* _THE PROBLEM_
Using the text on the Toyota Camry, answer these questions, numbering your answers the same way.
1. What does the Japanese word "Kan-Muri" mean?
2. Which car did the Camry replace when it was introduced in 1983?
3. What is the name of Toyota's full-time all-wheel-drive system?

* _EXTRACT_
Toyota launched the 2012 Camry this week. Ever wonder just what, exactly, is a Camry? The name of the best-selling car in America comes from the Japanese Kan-Muri, meaning crown.
All Camrys are built at either the Tsutsumi Plant in Toyota City, Japan, TMMK in Georgetown, KY, or the SIA (Subaru of Indiana Automotive) plant in Lafayette, Indiana.
Here are some other fun facts that you might not know about one of the world's most popular sedans. Thanks to our friends at Toyota for providing us with this Camry Chronology:
Introduced in 1983 to replace the Corona, the Camry soon took its place as Toyota's value- and volume-leader.
Camry was introduced as a front-wheel drive vehicle available in either four-door sedan or five-door hatchback configuration. It won acclaim from Consumer's Digest in 1986 as a Best Buy, and has remained on the list since then.
In 1986, Toyota broke ground on an all-new production facility in Georgetown, Ky., Toyota Motor Manufacturing, Inc. (TMM), with the first U.S.-built Camry rolling out of the plant in 1988.
The 1987 model year saw the introduction of the second generation Camry. With it, Toyota also introduced a new 2.0L 16-valve four-cylinder engine, followed in 1988 by a new 2.5L 24-valve V6. The 1987 model year also saw the release of a station wagon to replace the hatchback, and the option of All-Trac, Toyota's full-time all-wheel-drive system, on all models.

* _RECORDS SUPPLIED_
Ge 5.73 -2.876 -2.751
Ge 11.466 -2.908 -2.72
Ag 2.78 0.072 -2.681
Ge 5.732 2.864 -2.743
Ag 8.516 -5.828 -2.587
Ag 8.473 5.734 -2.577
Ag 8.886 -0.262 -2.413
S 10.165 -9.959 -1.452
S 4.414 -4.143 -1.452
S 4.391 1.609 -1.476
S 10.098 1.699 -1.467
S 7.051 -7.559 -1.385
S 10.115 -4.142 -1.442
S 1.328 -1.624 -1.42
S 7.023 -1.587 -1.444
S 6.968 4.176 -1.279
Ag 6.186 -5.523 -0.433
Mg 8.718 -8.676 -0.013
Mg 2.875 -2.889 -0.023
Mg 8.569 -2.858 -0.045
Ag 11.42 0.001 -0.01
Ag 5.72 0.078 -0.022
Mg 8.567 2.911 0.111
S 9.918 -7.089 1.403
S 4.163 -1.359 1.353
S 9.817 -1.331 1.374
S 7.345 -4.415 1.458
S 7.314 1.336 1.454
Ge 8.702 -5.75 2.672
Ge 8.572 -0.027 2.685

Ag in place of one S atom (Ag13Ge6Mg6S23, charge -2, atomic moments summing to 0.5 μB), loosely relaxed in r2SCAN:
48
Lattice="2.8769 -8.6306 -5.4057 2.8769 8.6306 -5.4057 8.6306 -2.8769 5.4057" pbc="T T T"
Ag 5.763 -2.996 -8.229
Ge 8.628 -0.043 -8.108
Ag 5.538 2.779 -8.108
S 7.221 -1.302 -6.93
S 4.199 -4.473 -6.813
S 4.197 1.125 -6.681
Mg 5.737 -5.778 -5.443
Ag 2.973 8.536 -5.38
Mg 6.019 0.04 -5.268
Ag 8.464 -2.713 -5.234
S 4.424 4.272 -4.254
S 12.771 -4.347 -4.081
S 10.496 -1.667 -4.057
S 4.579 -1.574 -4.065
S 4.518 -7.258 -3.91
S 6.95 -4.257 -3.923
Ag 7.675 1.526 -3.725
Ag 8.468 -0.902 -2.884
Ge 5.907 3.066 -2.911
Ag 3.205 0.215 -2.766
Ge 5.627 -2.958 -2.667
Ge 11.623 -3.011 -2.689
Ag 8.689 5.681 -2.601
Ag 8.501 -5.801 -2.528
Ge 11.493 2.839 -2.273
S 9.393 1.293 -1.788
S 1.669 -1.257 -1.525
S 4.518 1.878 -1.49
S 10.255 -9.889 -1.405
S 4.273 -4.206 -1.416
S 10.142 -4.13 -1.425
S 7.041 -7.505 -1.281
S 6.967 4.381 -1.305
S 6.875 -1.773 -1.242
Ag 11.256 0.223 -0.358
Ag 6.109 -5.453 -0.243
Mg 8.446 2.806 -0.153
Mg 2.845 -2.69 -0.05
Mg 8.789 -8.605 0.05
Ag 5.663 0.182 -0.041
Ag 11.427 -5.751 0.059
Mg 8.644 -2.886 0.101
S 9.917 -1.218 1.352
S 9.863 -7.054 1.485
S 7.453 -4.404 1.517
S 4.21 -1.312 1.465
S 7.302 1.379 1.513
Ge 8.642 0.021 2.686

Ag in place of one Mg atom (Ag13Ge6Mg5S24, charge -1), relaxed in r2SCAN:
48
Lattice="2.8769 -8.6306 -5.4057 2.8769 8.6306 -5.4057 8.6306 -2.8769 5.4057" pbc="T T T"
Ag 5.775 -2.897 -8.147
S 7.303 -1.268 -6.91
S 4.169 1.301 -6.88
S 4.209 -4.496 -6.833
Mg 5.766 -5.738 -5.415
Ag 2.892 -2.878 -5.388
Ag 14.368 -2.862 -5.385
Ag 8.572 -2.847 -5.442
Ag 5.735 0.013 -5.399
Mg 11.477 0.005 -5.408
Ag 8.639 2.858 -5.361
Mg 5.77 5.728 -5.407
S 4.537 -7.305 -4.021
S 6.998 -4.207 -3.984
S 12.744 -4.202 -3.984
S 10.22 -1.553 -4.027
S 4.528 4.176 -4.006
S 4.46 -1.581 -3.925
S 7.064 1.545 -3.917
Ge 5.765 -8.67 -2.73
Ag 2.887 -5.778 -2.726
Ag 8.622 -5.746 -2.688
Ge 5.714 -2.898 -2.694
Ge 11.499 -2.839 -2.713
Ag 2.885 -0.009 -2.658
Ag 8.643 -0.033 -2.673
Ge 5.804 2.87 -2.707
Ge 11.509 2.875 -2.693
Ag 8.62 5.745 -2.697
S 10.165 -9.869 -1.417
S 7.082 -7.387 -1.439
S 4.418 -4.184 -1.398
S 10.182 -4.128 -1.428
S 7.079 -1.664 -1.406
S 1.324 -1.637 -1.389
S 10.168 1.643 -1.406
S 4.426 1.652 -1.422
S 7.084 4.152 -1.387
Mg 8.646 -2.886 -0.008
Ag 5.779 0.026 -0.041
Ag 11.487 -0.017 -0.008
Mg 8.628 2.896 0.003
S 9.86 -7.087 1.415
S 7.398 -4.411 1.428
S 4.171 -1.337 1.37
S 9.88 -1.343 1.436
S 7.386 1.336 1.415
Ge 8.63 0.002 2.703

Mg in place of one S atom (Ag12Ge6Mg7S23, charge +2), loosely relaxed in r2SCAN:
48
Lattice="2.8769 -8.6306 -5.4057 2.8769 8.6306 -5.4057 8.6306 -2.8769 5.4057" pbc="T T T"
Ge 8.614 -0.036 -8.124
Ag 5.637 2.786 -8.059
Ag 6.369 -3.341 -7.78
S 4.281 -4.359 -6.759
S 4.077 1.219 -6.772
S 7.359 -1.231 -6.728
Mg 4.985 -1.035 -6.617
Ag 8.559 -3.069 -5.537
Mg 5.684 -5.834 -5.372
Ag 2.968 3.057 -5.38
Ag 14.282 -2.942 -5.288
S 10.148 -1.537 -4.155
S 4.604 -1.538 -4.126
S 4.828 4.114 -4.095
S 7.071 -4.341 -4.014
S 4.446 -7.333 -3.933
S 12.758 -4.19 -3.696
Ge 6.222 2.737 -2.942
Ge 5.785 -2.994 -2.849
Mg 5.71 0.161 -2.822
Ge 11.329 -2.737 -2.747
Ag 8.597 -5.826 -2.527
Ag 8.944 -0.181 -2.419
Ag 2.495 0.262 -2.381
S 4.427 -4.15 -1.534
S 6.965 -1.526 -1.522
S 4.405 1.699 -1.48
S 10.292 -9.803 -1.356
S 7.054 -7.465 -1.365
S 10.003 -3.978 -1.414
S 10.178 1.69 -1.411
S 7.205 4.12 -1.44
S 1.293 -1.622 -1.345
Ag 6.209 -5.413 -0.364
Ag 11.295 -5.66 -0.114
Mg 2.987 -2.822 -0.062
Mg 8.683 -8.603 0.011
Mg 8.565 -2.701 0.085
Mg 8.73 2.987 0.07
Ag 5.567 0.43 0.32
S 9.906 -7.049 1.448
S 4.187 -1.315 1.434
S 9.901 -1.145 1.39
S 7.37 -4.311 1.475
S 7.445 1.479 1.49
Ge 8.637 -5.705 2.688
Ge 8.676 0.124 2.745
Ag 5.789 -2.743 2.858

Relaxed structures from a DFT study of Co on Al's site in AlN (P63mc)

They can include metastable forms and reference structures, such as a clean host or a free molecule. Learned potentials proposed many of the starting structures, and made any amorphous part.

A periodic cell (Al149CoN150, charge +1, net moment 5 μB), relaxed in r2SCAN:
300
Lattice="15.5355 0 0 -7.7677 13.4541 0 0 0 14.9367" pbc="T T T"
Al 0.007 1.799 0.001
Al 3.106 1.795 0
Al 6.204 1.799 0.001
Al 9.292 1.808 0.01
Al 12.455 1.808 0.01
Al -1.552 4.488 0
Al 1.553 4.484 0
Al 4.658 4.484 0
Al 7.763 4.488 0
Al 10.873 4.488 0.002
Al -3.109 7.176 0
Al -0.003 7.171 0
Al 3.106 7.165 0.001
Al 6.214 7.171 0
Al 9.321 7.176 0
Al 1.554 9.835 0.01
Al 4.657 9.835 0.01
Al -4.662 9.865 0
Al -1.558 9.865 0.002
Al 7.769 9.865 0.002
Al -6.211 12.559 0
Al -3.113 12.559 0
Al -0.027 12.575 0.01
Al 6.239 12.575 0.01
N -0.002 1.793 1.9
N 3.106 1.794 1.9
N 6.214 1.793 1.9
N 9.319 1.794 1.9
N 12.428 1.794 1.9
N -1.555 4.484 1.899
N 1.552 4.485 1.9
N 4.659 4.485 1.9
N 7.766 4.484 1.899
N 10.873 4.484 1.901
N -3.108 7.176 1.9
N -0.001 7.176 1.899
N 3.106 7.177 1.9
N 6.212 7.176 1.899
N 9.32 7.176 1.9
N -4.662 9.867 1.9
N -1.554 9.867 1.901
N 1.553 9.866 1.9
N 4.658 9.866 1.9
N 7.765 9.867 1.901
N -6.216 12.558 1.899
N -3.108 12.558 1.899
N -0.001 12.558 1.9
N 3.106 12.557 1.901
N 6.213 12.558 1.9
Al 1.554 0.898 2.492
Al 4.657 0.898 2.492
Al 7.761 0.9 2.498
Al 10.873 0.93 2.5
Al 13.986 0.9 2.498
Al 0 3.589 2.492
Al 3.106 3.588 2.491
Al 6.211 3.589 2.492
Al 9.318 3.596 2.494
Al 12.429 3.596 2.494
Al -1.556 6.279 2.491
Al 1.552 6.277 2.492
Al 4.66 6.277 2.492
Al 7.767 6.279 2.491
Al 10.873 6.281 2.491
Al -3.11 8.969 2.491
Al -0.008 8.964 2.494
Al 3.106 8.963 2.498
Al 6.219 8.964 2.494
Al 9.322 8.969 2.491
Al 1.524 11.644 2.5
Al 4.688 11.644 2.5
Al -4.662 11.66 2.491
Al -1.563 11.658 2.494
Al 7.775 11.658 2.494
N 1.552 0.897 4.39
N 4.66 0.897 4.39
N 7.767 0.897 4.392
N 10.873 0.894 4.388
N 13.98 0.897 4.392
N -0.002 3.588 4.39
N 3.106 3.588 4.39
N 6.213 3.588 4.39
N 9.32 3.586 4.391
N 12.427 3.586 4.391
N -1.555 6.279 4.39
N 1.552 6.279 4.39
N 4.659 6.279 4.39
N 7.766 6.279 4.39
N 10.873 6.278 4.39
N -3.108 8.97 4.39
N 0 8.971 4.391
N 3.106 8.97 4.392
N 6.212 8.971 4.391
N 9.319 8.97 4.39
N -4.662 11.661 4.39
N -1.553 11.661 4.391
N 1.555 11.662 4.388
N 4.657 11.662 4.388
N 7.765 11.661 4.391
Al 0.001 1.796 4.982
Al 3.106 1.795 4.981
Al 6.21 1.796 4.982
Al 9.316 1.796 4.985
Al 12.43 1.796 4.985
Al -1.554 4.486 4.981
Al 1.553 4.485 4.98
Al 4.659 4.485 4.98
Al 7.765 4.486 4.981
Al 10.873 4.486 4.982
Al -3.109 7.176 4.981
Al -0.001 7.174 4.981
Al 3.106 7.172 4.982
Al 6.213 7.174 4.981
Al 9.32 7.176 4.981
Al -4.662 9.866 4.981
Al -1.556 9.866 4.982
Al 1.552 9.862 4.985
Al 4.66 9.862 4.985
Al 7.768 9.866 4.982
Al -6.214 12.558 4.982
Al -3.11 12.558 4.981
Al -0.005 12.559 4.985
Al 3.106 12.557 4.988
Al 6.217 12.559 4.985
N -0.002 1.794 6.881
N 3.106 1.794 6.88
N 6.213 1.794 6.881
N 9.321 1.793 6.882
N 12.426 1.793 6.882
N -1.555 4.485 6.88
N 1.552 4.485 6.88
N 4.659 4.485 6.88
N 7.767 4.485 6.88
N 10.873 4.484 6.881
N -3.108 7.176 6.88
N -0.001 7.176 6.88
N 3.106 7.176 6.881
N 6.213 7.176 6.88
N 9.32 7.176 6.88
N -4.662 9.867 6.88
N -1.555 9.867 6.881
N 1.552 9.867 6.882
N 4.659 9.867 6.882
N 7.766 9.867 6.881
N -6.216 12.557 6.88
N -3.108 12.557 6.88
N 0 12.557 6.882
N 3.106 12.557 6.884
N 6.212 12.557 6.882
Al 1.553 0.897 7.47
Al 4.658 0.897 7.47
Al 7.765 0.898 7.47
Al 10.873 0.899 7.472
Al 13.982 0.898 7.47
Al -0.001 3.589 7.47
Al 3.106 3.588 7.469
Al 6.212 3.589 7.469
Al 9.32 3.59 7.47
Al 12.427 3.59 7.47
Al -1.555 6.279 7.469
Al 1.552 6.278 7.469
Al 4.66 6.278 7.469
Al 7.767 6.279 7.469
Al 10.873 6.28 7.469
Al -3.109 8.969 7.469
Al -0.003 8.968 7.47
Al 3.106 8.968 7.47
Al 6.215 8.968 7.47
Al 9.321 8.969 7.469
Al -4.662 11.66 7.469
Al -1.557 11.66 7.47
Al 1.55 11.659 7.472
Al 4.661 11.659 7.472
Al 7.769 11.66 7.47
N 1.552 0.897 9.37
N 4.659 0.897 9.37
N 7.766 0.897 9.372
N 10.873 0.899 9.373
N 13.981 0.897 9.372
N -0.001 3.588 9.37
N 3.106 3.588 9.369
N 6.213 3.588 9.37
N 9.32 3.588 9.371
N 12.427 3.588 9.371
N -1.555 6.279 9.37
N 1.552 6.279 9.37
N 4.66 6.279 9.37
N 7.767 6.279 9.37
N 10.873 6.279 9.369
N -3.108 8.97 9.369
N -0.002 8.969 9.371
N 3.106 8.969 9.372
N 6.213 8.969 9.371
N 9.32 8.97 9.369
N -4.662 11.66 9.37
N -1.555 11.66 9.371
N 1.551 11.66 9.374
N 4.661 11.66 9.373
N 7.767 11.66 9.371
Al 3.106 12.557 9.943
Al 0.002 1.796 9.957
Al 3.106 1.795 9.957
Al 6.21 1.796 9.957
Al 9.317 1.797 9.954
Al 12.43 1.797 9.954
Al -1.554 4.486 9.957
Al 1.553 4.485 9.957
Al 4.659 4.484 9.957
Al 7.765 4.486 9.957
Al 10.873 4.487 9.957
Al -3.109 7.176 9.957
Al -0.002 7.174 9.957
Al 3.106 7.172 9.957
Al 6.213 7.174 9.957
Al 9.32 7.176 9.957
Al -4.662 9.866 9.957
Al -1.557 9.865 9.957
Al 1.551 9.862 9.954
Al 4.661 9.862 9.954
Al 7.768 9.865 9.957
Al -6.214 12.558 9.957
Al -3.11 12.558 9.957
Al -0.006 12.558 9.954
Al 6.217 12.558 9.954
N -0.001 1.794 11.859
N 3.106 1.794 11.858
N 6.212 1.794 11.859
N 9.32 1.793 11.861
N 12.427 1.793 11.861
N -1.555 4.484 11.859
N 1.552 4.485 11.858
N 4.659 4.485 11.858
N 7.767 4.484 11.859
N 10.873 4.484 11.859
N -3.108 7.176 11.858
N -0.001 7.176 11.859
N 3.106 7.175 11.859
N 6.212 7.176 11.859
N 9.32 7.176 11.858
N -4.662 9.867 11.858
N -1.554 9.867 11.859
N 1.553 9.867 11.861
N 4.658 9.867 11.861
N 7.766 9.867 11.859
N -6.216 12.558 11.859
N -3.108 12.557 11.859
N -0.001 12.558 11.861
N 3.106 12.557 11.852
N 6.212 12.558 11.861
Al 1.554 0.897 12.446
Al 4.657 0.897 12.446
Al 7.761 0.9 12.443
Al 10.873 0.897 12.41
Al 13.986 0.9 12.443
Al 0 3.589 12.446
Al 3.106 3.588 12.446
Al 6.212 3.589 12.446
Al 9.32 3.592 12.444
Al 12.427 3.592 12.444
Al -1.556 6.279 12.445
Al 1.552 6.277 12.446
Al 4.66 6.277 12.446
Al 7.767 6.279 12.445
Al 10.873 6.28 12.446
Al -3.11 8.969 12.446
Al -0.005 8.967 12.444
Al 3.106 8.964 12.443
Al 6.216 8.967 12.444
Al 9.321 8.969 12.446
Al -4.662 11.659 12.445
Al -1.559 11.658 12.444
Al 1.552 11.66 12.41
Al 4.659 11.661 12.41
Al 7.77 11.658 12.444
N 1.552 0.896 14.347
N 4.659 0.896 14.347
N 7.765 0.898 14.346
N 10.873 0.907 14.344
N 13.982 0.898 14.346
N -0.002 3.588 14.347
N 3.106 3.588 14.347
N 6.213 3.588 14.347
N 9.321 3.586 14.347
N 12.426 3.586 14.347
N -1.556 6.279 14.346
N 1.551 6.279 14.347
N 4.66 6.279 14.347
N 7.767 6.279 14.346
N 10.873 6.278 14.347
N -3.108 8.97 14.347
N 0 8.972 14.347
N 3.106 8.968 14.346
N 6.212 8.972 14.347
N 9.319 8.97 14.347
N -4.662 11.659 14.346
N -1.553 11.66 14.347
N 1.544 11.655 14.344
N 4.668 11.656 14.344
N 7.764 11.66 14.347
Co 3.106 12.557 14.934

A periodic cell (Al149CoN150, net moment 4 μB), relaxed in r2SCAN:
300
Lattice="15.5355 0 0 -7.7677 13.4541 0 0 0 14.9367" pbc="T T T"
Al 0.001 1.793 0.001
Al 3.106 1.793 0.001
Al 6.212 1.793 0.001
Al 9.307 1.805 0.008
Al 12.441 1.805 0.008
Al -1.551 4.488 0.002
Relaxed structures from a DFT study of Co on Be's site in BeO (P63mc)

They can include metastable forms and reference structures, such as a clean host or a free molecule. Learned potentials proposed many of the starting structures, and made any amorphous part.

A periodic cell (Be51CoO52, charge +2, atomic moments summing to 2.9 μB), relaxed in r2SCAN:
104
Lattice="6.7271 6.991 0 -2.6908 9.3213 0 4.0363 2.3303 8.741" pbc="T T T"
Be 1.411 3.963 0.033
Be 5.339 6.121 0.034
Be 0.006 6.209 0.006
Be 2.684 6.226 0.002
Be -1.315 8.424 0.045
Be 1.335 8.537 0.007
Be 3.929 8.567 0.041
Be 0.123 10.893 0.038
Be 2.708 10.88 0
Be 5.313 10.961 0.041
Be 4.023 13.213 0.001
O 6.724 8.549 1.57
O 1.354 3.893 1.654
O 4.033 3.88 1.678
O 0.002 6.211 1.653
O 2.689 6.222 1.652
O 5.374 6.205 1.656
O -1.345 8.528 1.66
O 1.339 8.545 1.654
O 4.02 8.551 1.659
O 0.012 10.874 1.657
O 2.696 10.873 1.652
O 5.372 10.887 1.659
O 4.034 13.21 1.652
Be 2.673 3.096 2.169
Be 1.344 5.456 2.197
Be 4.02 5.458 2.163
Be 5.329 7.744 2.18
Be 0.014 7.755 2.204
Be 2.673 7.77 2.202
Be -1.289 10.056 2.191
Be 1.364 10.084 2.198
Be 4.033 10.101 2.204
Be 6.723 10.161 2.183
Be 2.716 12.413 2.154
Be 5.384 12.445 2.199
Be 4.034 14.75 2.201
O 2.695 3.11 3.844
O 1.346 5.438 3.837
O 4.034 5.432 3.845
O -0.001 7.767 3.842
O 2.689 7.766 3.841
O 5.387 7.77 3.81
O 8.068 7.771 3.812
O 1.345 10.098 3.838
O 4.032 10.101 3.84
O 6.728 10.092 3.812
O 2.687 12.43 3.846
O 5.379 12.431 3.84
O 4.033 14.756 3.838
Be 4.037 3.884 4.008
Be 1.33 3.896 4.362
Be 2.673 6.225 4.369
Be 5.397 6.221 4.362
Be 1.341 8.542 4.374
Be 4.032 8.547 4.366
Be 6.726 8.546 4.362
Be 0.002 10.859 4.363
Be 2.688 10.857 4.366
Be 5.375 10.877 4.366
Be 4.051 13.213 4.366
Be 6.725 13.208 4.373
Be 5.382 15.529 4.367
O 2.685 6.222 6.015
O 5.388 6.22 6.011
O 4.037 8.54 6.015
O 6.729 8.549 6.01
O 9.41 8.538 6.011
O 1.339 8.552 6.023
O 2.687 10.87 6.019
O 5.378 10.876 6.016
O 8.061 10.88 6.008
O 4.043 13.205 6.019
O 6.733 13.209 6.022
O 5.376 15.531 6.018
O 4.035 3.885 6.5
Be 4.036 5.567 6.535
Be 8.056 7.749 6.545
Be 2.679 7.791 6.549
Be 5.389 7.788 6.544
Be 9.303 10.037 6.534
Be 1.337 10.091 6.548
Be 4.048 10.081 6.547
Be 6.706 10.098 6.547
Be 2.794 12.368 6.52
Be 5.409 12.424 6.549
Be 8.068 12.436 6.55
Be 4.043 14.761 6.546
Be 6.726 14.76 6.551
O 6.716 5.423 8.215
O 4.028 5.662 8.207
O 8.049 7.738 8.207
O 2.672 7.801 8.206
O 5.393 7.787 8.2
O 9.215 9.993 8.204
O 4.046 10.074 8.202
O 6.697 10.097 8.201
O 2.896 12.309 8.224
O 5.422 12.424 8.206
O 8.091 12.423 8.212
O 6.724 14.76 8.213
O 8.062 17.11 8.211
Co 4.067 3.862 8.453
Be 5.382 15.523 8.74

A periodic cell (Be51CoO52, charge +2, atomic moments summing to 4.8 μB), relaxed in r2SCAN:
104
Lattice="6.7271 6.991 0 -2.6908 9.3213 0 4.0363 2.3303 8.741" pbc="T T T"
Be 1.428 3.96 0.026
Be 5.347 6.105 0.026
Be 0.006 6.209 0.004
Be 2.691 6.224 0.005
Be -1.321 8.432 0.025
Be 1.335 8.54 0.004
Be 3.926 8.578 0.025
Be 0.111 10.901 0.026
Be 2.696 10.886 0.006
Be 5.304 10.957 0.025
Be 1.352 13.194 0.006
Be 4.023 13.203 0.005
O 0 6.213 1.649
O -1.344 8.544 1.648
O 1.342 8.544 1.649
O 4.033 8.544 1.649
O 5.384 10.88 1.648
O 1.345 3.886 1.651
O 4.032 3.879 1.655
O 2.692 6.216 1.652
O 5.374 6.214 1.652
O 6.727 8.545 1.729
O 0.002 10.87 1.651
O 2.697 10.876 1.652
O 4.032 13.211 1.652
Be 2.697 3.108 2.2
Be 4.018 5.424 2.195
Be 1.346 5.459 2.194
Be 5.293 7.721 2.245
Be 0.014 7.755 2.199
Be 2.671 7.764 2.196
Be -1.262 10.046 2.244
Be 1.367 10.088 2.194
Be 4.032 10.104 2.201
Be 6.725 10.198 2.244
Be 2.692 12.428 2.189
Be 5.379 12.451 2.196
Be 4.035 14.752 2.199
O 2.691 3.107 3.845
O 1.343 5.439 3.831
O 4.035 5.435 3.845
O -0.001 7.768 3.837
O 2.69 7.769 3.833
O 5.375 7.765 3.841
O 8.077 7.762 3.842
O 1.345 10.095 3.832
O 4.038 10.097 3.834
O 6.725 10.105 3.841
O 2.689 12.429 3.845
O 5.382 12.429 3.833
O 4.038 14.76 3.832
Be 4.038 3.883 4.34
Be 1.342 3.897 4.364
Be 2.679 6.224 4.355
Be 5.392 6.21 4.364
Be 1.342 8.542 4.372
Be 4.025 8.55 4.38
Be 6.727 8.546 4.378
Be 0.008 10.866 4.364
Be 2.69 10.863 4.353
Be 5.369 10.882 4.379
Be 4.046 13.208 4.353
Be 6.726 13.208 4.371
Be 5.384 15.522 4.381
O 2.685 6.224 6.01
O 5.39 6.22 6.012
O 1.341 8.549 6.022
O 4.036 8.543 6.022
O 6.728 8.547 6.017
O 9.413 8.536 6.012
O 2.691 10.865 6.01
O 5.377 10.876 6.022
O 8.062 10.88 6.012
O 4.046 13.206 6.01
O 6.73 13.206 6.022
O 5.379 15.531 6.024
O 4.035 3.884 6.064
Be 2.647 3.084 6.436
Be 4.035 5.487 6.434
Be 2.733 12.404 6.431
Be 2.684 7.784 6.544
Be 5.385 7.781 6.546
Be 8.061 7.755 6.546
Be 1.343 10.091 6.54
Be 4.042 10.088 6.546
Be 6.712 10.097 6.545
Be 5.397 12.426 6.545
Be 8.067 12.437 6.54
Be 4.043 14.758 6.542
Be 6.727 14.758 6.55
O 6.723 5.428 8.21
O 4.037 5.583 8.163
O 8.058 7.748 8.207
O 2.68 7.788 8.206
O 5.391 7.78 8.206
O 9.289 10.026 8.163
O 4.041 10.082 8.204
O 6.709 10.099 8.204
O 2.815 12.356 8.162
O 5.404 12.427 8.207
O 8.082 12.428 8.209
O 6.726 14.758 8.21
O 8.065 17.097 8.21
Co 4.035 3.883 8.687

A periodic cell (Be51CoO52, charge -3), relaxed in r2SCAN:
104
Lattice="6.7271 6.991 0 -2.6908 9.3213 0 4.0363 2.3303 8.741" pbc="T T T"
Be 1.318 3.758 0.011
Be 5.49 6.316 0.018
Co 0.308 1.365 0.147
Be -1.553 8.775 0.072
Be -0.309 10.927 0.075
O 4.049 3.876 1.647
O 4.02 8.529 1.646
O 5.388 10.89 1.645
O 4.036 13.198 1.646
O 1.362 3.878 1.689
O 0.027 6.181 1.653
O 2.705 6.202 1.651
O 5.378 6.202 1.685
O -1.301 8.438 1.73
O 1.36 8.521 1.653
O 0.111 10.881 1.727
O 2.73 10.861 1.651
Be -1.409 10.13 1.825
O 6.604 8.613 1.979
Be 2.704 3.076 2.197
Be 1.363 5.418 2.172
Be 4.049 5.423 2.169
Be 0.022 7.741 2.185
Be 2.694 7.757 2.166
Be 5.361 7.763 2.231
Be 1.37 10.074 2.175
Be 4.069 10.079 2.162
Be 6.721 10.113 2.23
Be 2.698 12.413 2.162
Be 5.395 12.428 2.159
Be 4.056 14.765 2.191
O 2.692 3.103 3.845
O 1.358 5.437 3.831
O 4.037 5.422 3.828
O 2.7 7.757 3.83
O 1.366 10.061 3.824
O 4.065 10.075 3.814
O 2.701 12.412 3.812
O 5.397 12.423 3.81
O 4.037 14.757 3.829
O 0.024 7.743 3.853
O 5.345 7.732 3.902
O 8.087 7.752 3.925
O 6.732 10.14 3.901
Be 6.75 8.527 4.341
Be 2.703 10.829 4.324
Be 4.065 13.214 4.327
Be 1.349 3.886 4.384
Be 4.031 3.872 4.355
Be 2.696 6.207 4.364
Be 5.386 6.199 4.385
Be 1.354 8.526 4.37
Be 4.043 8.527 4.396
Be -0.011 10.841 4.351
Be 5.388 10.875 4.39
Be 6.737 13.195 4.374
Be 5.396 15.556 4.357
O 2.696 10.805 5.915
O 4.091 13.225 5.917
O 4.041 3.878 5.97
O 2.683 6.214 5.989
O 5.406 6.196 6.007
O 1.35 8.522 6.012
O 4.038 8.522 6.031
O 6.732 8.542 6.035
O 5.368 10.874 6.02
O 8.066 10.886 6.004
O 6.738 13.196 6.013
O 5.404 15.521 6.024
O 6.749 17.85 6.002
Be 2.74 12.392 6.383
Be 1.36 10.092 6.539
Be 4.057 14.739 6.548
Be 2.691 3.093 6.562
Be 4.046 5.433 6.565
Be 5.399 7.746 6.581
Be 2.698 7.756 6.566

* _EXERCISE ANSWER_
1. Crown.
2. The Corona.
3. All-Trac.